When Uniqlo got started they did a similar campaign with Kim Gordon, Ryan Mcginley…
It was just like that. The type of clothes that were so anonymous they would let your individuality shine through: you wear your old leather with a gap t-shirt. At that point we saw The Gap like Starbucks, it was everywhere, we wanted to show it as a symbol of conformity. That was the subject of our critique... But it was also this thing beneath the realm of what most institutional critique would focus on. We started borrowing or buying clothes from The Gap, doing photo projects with them and then returning them. And then later The Gap came out with these ads that were just like that . Everyone’s wearing the same clothes and everyone is doing synchronized dance routines. A lot of people seem to think our photos were parodying that campaign but that was way after what we did.

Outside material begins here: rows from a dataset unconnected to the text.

Calculated properties

Q: What does r2SCAN give for monoclinic Mo6TaTi2(001) (C2/m) (slab thickness = 8.2 Å)?
A: The surface energy is 2.96 J/m2.

Task: estimate the HSE06 result for a neutral vacant nitrogen site (Va_N) (next to 4 Al) in monoclinic Al5As3InN3 (Cm) (periodic cell with 36 atoms).
Answer: computed widest gap near the Fermi level 0.383 eV and computed gap between filled and empty levels 0.000 eV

compound, symmetry, method, optical absorption per unit volume of a small spherical particle in water between 400 and 700 nm [μm²/μm³], optical absorption per unit volume of a small spherical particle in water between 700 and 1350 nm [μm²/μm³]
Pd4Cu3Te, Fmmm, r2SCAN, 19, 4.6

formula & space group & system & functional & remark & total spin moment per cell [μB] & maximum atom-resolved spin moment [μB] \\
\hline
1:2 ordered perovskite barium magnesium niobate & - & neutral Ba vacancy (site 1 of 2), 30 atoms/cell & r2SCAN & - & 1.998 & 0.371 \\
Sn$_2$SiGeO$_8$ & No. 71 & neutral Sn vacancy, 24 atoms/cell & LAK & doubtful & 4 & 0.606 \\
Ge$_7$Si & No. 156 & Mn on the Si site, 1-in-4 replacement & PBE & doubtful: the moment doesn't fit the electron count, so bands are partly filled on this k-mesh & 3.238 & 3.694 \\
Ba$_2$TiRuO$_6$ & No. 225 & Zr on the Ti site, 1-in-4 replacement & HSE06+D3(BJ) & - & 8 & 1.319 \\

compound; space group; functional; remark; mixing enthalpy with respect to P63/mmc LaCo and P63/mmc YCo [meV atom⁻¹]
orthorhombic Co2YLa; Amm2; optB86b-vdW; doubtful: it includes the strain energy of another functional's geometry; 19.36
DFT results

amorphous 4:2:3 indium-gallium-zinc oxide, Ga atom (bonded to 5 O; 3.75 Å from the defect) at an O vacancy (charge +2; the missing O was bonded to 1 In, 1 Ga and 1 Zn; nearest metals Zn at 2.0 Å, Ga at 2.5 Å, In at 2.5 Å, Zn at 3.2 Å and Ga at 3.6 Å) by HSE06 on r²SCAN geometries (remark: such values missed their lab check; a learned potential made the glass) => quadrupole coupling C_Q of ⁷¹Ga -17.9 MHz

| Crystal | Space group | System | Method | Remark | Result |
|---|---|---|---|---|---|
| HfPd2In | Fm-3m | - | r²SCAN-L | - | formation energy -0.66 eV per atom |
| ordered Mg0.5Cd0.5SnPAs | P1 | +3% strain applied along the [100] axis | r²SCAN | without LO-TO splitting | highest-frequency Γ mode without LO–TO splitting 346 cm⁻¹ |
| ordered Hg0.2Zn0.8S0.2Se0.8 | R3m | (10-10) in-plane biaxial strain of +0.5% | HSE06 | - | computed bandgap energy 1.14 eV |
| Nb2GaC | R3m | - | PBEsol+DMFT | - | highest long-lived on-site d-electron moment in the paramagnetic (PM) phase 0.074 μB; largest instantaneous d-shell magnetic moment 1.693 μB; quasiparticle mass enhancement factor m*/mb 1.077 |
| V2MoO8 | Cmm2 | (001) in-plane biaxial strain of -1% | PBEsol+U | - | computed Eg (direct) 1.811 eV |
| Lu3AlC2F4 | Cm | on the lattice of Lu3ScC2F4 | HSE06 | - | computed bandgap energy 2.21 eV |
| ordered Cs1.5Rb0.5AuAs0.5P0.5 | Pm | - | r²SCAN+D3(BJ) | doubtful: it includes the strain energy of another functional's geometry | formation energy -0.59 eV per atom |
| Ba2LuPO6 | Fm-3m | (001) in-plane biaxial strain of +0.8% | optPBE-vdW | - | strain energy 1.297 meV atom⁻¹; mean in-plane stress (negative in compression) 2.206 GPa |
| ordered In0.5Al0.5GaSe3 | Cm | - | LDA | - | effective mass of electrons 0.16 m_0 |
| Hg5SSe4 | I-4m2 | - | PET-MAD-S 1.6 (machine-learned potential) | - | stiffness matrix element C44 19.51 GPa; Poisson's ratio (Hill) 0.382; vL (polycrystal) 2.863 km/s; polycrystalline transverse sound velocity 1.250 km/s; θD from the mean sound velocity 136.7 K |
| ordered Mg0.25Hg0.75S | P3m1 | strained +2.25% in shear between [1-100] and [0001] | HSE06 | - | computed bandgap energy 0.98 eV |
| BeHgGeS4 | I-4 | - | LDA | doubtful | directionally averaged hole effective mass (harmonic mean) 0.400 m_0 |
| Li2AgF3 | Immm | - | PBEsol | - | average volume per atom 10.8 Å^3/atom |
| LaFeC | P4/nmm | - | HSEsol | - | computed bandgap energy 0.00 eV |
| Rb2LiAlF6 | P-3m1 | ε_biax = -3% in the (11-20) plane, all other strains zero | PBEsol | - | lowest Γ-point phonon frequency excluding acoustic modes (imaginary reported as negative) 56.60 cm⁻¹ |
| CaScCu2Ga2 | P-3m1 | - | r²SCAN | - | ρph(300 K) in the ab plane 15.67 μΩ cm; ρc (phonon-limited, 300 K) 22.64 μΩ cm; electron-phonon coupling constant λ 0.282; mean free path of electrons at 300 K 9.800 nm |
First-principles data

| Compound | Symmetry | System | Theory | Cell volume per atom [Å^3/atom] | expt. |
|---|---|---|---|---|---|
| VPSe | Immm | (001) in-plane biaxial strain of +2.25% | PBEsol | 15.3 | - |
| SrGa₂P₂ | P6₃/mmc | - | r2SCAN | 22.4 | - |
| Cd₂Hg₂STe₃ | P3m1 | (0001) in-plane biaxial strain of -1% | rev-vdW-DF2 | 33.5 | - |
| Si₃Ge₆C | R3m | -1% axial strain in the [0001] direction | PBEsol | 19.6 | - |
| Bi₂SbS₂ | C2/m | - | CHGNet 0.3.0 (machine-learned potential) | 29.6 | - |
| Hf₆NO | R3̄ | - | PBEsol | 16.9 | - |
| Rb₂Cd₂AsBi | P4mm | - | TPSSh | 33.2 | - |
| C9H5N | P-1 | - | HSE06+D3(BJ) | 11.2 | volume = 11.28 Å³/atom (120 K, diffraction) |
| B2 AgSc | - | (001) in-plane biaxial strain of +0.5% | PBEsol | 19.4 | unstrained AgSc (Pm-3m): volume = 19.86 Å³/atom (diffraction) |
| Cs₅KP₂ | P6̄m2 | - | PBEsol | 41.8 | - |
| SO2 | Cc | - | HSE06+D3 | 20.3 | SO2 (Aea2): volume = 18.45 Å³/atom (143 K, diffraction) |
| BaCa₅O₆ | C2/m | (001) in-plane biaxial strain of +1.5% | rigid-ion Morse (force field) | 14.9 | - |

Formula, Symmetry, Case, Theory, T_N (fit to magnetic configurations) [K], expt.
CoF3, C2/c, transition: Néel, "PBE+U fit to orders, Monte Carlo", 484, CoF3 (perovskite): Néel temperature = 460 K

{"compound": "orthorhombic La4Te3SeCl4", "space_group": "Fmm2", "method": "HSE06+D3(BJ)", "volume [A^3/atom]": 33.9}
{"compound": "orthorhombic RhAsO4", "space_group": "Cmmm", "method": "MS-PBEl", "volume [A^3/atom]": 10.2}
{"compound": "Ga5AlP4As2", "space_group": "P3m1", "method": "DFT-HSE06", "volume [A^3/atom]": 21.5}
{"compound": "rhombohedral ordered AlAs0.2Sb0.8", "space_group": "R3m", "method": "r²SCAN+SOC", "volume [A^3/atom]": 28.1}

TiSiC2 (P63mc) by HSE06 → calculated band gap E_g 1.70 eV
Zn3CdSTe3 (Cm) by r²SCAN → orientationally averaged electronic relative permittivity ε_r,∞ 7.333, long-wavelength index of refraction (isotropic average) 2.708
chalcopyrite magnesium germanium diphosphide by MS0 → heat of formation -0.41 eV atom⁻¹
Al3CoTi2 (R-3m), at p = 4 GPa by SevenNet-l3i5 (machine-learned potential) (remark: without LO-TO splitting) → ω_max(Γ) 616 cm⁻¹
V3InO6 (R3) by r²SCAN → magnetic moment 0.60 μB/atom
SbP3O4F4 (P1), using the SbAs3O4F4 cell parameters by rVV10 (remark: without LO-TO splitting) → ω_max(Γ) 865 cm⁻¹
RaAuTeF (P4/nmm) by r²SCAN → directional harmonic mean hole mass ⟨1/m_h*⟩⁻¹ 0.405 m₀
ScRbO2 (I-42d), at p = 3 GPa by PBEsol (remark: without LO-TO splitting) → ω_max(Γ) 740 cm⁻¹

DFT results

Within DFT (PBEsol), Al3As2P in #44 (-0.5% [010] uniaxial strain) is found to have a V/N of 22.0 A^3/atom.
A15 V3As in Pm-3n (+1.5% biaxial strain in the (110) plane) was studied in DFT (PBE), where its energy relative to the unstrained structure equals 6.355 meV atom⁻¹ and its average in-plane stress (σxx + σyy)/2 (tensile > 0) equals 5.146 GPa.
Within DFT (PBE), β-CoGa (+0.8% [111] uniaxial strain) is found to have a density of electronic states g(E) within roughly 0.2 eV on either side of the Fermi level of 0.629 states/eV per atom, an avg. Fermi velocity vF of 2.510 10⁵ m/s, an energy relative to the unstrained structure of 0.546 meV atom⁻¹ and a uniaxial stress (+ tensile, − compressive) of 2.019 GPa.
Ca6N2PSb in P4/mmm was studied in PBE0@PBE, where its computed smallest direct gap equals 2.195 eV.
As2MnY in #129 was studied in DFT-LDA, where its magnetic moment per atom equals 0.45 Bohr magnetons per atom.
Within PET-MAD-S 1.6 (machine-learned potential), a 2D form of Se4SnZr (-0.75% equibiaxial in-plane strain) is found to have an energy relative to the unstrained structure of 1.151 meV atom⁻¹ and an average in-plane stress σ2D (+ tensile, − compressive) of -0.586 N/m.
rhombohedral BaO3Ti was studied in DFT (PBE), where its energy relative to the Amm2 phase equals -0.44 meV atom⁻¹.
Sr2ZrTiO6 in Pmm2 (on the lattice of Ba2ZrTiO6) was studied in HSE06 hybrid DFT, where its computed VBM–CBM gap equals 3.98 eV.
Within DFT (PBEsol), BC2Ga2 in #139 is found to have a lattice parameter a of 3.264 Å, a c of 10.13 Å, a crystal density of 5.361 g/cm3 and an average distance from each atom to its closest neighbor of 1.691 Å.
SSeSn in #156 was studied in PBE+D3(BJ), where its ΔEf equals -0.45 eV atom⁻¹.
Within PBEsol+SOC, Hg2ISb in #187 (under 0.5 GPa pressure) is found to have a density of states at the Fermi level of 0.503 states/eV per atom and an avg. Fermi velocity vF of 6.236 10⁵ m/s.
Within DFT (PBE), CeCuO4Sr in #107 (under 5 GPa pressure) (remark: doubtful) is found to have a density of electronic states g(E) within roughly 0.2 eV on either side of the Fermi level of 0.518 states/eV per atom.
[r2SCAN meta-GGA] SnGe in P21, (001) surface, 15.1 Å film, hydrogen-capped: electron affinity χ = 4.22 eV
[r2SCAN meta-GGA] Ni2SrGe2 (101) surface in I4/mmm, no. 139, 15.3 Å film: mean nearest-neighbor separation = 2.454 Å, slab thickness d between the centres of the outermost atoms = 14.34 Å, minimum interatomic distance = 2.255 Å
[r2SCAN-L] BaSiF6 (110) surface in Fm-3m, no. 225, 15.1 Å film: electron affinity χ = 1.82 eV
[HSE06 hybrid DFT] SnInZn2Ba (100) surface in P4/nmm, no. 129, 4.6 Å film (remark: doubtful: it includes the strain energy of another functional's geometry): surface energy γ = 0.72 J m⁻²
[r2SCAN meta-GGA] In3NiCa3Ge2 (10-10) surface in P-62m, no. 189, 18.9 Å film: surface energy γ = 0.98 J m⁻²
[HSE06 hybrid DFT] Al12V in Im-3, no. 204: computed electronic band gap = 0.00 eV
[rev-vdW-DF2] γ-InSe, two-dimensional (2D) nanosheet, 2 layers: ionisation energy = 5.83 eV
[r2SCAN+D3(BJ)] ordered GaSe0.75S0.25 in C2/m, no. 12, two-dimensional (2D) nanosheet, 3 layers (remark: doubtful): electron affinity χ = 3.70 eV
[HSE06 hybrid DFT] Ag3SiTe4 (100) surface in I-42m, no. 121, 9.2 Å film (remark: doubtful): D(E) averaged from about 0.2 eV below to about 0.2 eV above E_F = 0.180 states/eV per atom
[r2SCAN meta-GGA] Hf3Nb3TiC7 in Cm, neutral Nb-on-Hf antisite (site 3 of 3), 42-atom cell: D(E) averaged from about 0.4 eV below to about 0.4 eV above E_F = 0.256 states/eV per atom
[MS1] SiTe in C2, no. 5, two-dimensional (2D) nanosheet, 1 layer: electron affinity χ = 3.36 eV
[HSE06 hybrid DFT] Cr2La2CSi2 in I4/mmm, no. 139, neutral V_La, 35-atom cell: D(E) averaged from about 0.4 eV below to about 0.4 eV above E_F = 0.326 states/eV per atom
[r2SCAN meta-GGA] ordered In0.25Al0.75P0.5Sb0.5 (11-20) surface in P3m1, no. 156, 8.3 Å film: computed electronic band gap = 1.55 eV
[r2SCAN meta-GGA] Pb3SnSe4 in Pmn21, neutral Sn-on-Se antisite (site 2 of 3), 32-atom cell: average outward relaxation of the first-neighbor shell around the defect = 0.013 Å, maximum host-atom displacement = 0.375 Å
[PET-OMAD-S (machine-learned potential)] Au5YLa4 (110) surface in P4/mmm, no. 123, 5.2 Å film: surface energy γ = 0.72 J m⁻²
[HSE06 hybrid DFT] Ir3B2 in Fdd2, no. 43, neutral He_i, 30-atom cell: D(E) averaged from about 0.4 eV below to about 0.4 eV above E_F = 0.348 states/eV per atom
[MEAM (force field)] CoMn3 (110) surface in Fm-3m, no. 225, 6.0 Å film: surface energy γ = 1.63 J m⁻²
[DFT (PBEsol)] Ga5InP2As4 in Pm, no. 6: electron effective mass m* = 0.04 m0
[PBEsol+D3(BJ)] RbSe in P31m, Bi substituting for Se (site 2 of 2), 1 in 18 (remark: doubtful: it includes the strain energy of another functional's geometry): substitution energy E_sub = 2.12 eV
[PET-OMAD-S (machine-learned potential)] Hf3RhPd2Al3 in P-62m: lowest optical phonon frequency at Γ (imaginary shown as negative) = 97.99 cm^-1
[r2SCAN+D4] Bi2MgO4 (010) surface in C2/m, no. 12, 5.0 Å film: ionisation energy = 5.12 eV
[r2SCAN+SOC] SnAg3Mg3 in P6_3/m, no. 176, neutral V_Mg, 28-atom cell, from the pure elements (remark: doubtful: it includes the strain energy of another functional's geometry): formation energy = 0.69 eV
[DFT (PBEsol)] RaI2Br2 in P1, no. 1: formation energy from the elements = -1.40 eV per atom
[DFT (PBEsol)] Ti4TaGe3 in I4/mcm, neutral Ti vacancy, 32-atom cell: D(E) averaged from about 0.4 eV below to about 0.4 eV above E_F = 0.830 states/eV per atom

So you did a show of the photo prints?
No, the photos were something that had emerged from documenting our meetings and eventually became this sort of side project the group was doing. Colin was very reluctant to show the photos because he understood or suspected that the photos would become the focus of any attention that was paid to the project, and that is exactly what ended up happening. He made us print them 8 x 10 and they were in the second room of the show. Despite that, our first show became the most recognizable show that we did and got a lot of media attention. That had a lot to do with the emergence of “Gen-X” and the media blitz that surrounded it. We became sort of grouped in with Sean Landers and Rita Ackerman: Gen-X artists. Those photos replayed in print than more than in the context of the exhibition.
How did you guys respond to that?
We basically didn’t do another self portrait.
What were the other elements of The Gap show?
A lot of the art club was involved in different forms of research. We did ad hoc research projects about whatever we were looking at. With The Gap we went through their garbage, found a lot of information that we eventually generated into content for the show like employee handbooks and their logs. One manager would write a log to the next, what celebrities had been in, notes on how to prevent shoplifters.
It sounds a bit like Mark Dion, who showed at AFA too. His work involved a lot of research.
That bears mentioning that Mark Dion was one teacher that all of us had and we came to American Fine arts to look at some slides of his work. That was how we became introduced to the gallery.
The Soho So Long show was also research based, right?
Yes. Everyone at that time was talking about Chelsea. Colin’s girlfriend had moved to Chelsea, and there were basically 3 or 4 galleries there. It was clear a lot of people were moving there and we wanted to find out why people thought they were moving there, and for the people that weren’t moving why they were staying. We interviewed critics, gallerists, and collectors.
It was done with a sense of humor though, right?
Yeah, I mean all of our stuff was done with a degree of lightheartedness and fun. That was something that Colin insisted on. Although a lot of times it wasn’t fun. The point was to be self-implicating in the critique and to not take ourselves too seriously and to take everything with a grain of salt.
Was that a theme that ran through AFA?
That would be hard to say. A lot of serious artists showed at AFA but there was a lot of funny stuff that went down. I mean, when you talk about somebody like Andrea Fraser, there is great humor in that work, but its pretty serious stuff. With Art Club there was a degree of amateur-ness and that was part of the fun. Alongside us people were doing their own work in a totally different tone. There was always some element of parody and parodying the act of making an exhibition, which at that point we saw as a project; the idea of doing an exhibition and trying to change the world with it was a somewhat dubious and hilarious prospect but we were actually trying to do that.